### DOCUMENT SEGMENT

-*-*-

# Screen and logfile output

As LAMMPS reads an input script, it prints information to both the
screen and a log file about significant actions it takes to setup a
simulation. When the simulation is ready to begin, LAMMPS performs
various initializations, and prints info about the run it is about to
perform, including the amount of memory (in MBytes per processor) that
the simulation requires. It also prints details of the initial
thermodynamic state of the system. During the run itself, thermodynamic
information is printed periodically, every few timesteps. When the run
concludes, LAMMPS prints the final thermodynamic state and a total run
time for the simulation. It also appends statistics about the CPU time
and storage requirements for the simulation. An example set of
statistics is shown here:

    Loop time of 0.942801 on 4 procs for 300 steps with 2004 atoms

    Performance: 54.985 ns/day, 0.436 hours/ns, 318.201 timesteps/s, 637.674 katom-step/s
    195.2% CPU use with 2 MPI tasks x 2 OpenMP threads

    MPI task timing breakdown:
    Section \|  min time  \|  avg time  \|  max time  \|%varavg\| %total
    ---------------------------------------------------------------
    Pair    \| 0.61419    \| 0.62872    \| 0.64325    \|   1.8 \| 66.69
    Bond    \| 0.0028608  \| 0.0028899  \| 0.002919   \|   0.1 \|  0.31
    Kspace  \| 0.12652    \| 0.14048    \| 0.15444    \|   3.7 \| 14.90
    Neigh   \| 0.10242    \| 0.10242    \| 0.10242    \|   0.0 \| 10.86
    Comm    \| 0.026753   \| 0.027593   \| 0.028434   \|   0.5 \|  2.93
    Output  \| 0.00018341 \| 0.00030942 \| 0.00043542 \|   0.0 \|  0.03
    Modify  \| 0.039117   \| 0.039348   \| 0.039579   \|   0.1 \|  4.17
    Other   \|            \| 0.001041   \|            \|       \|  0.11

    Nlocal:           1002 ave        1006 max         998 min
    Histogram: 1 0 0 0 0 0 0 0 0 1
    Nghost:         8670.5 ave        8691 max        8650 min
    Histogram: 1 0 0 0 0 0 0 0 0 1
    Neighs:         354010 ave      357257 max      350763 min
    Histogram: 1 0 0 0 0 0 0 0 0 1

    Total # of neighbors = 708020
    Ave neighs/atom = 353.30339
    Ave special neighs/atom = 2.3403194
    Neighbor list builds = 26
    Dangerous builds = 0

------------------------------------------------------------------------

The first section provides a global loop timing summary. The *loop time*
is the total wall-clock time for the simulation to run. The
*Performance* line is provided for convenience to help predict how long
it will take to run a desired physical simulation and to have numbers
useful for performance comparison between different simulation settings
or system sizes. The *CPU use* line provides the CPU utilization per MPI
task; it should be close to 100% times the number of OpenMP threads (or
1 of not using OpenMP). Lower numbers correspond to delays due to file
I/O or insufficient thread utilization.

-*-*-

According to the page on LAMMPS screen and logfile output, what does the "loop time" measure?

### INPUT DATA
-*-*-

# Values estimated by a neural network for real and hypothetical materials (not first-principles results)

| Crystal | Space group | Method | Valence spin splitting coefficient α [eV Å] |
|---|---|---|---|
| BiO₈Sc₂Ta | No. 65 | ML-r2SCAN with spin–orbit coupling | 0.000 |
Surrogate-model predictions for real and hypothetical materials.

ML-r²SCAN run on CoMnRh2 (#140) finished: direction-averaged coefficient of linear thermal expansion (CLTE) at room temperature = 11.4 ×10⁻⁶ K⁻¹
ML-r²SCAN+U shifted to the HSE06 gap predicts that Co₃OF₅ (space group No. 38) has a Δn at 589 nm of 0.39.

crystal; symmetry; case; theory; remark; result
Zr4O7(O2); P1; zirconium interstitial migration, ion charge: 2, path: the easiest; ML-HSE06 on a learned potential's paths; -; E_mig 2.0 eV
P42/mnm molybdenum dioxide (100)/P63/mmc hafnium(0001) interface; -; -; ML-r2SCAN+rVV10; this method failed a lab check; ideal work of separation 4.4 J/m2
strontium scandium sulfide SrSc2S4; Pnma; dysprosium replacing scandium (Dy_{Sc}), defect formation energy minimized over growth conditions; ML-r2SCAN with HSE06 band edges; further charges may be stable; defect formation energy E^f for a mid-gap Fermi level 0.1 eV
I41/amd tin(110)/Pnma BaCu2Se2(101) interface; -; -; ML-r2SCAN+rVV10; this method failed a lab check; ideal work of separation 0.9 J/m2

-*-*-

### ANSWER AREA
The total wall-clock time for the simulation to run.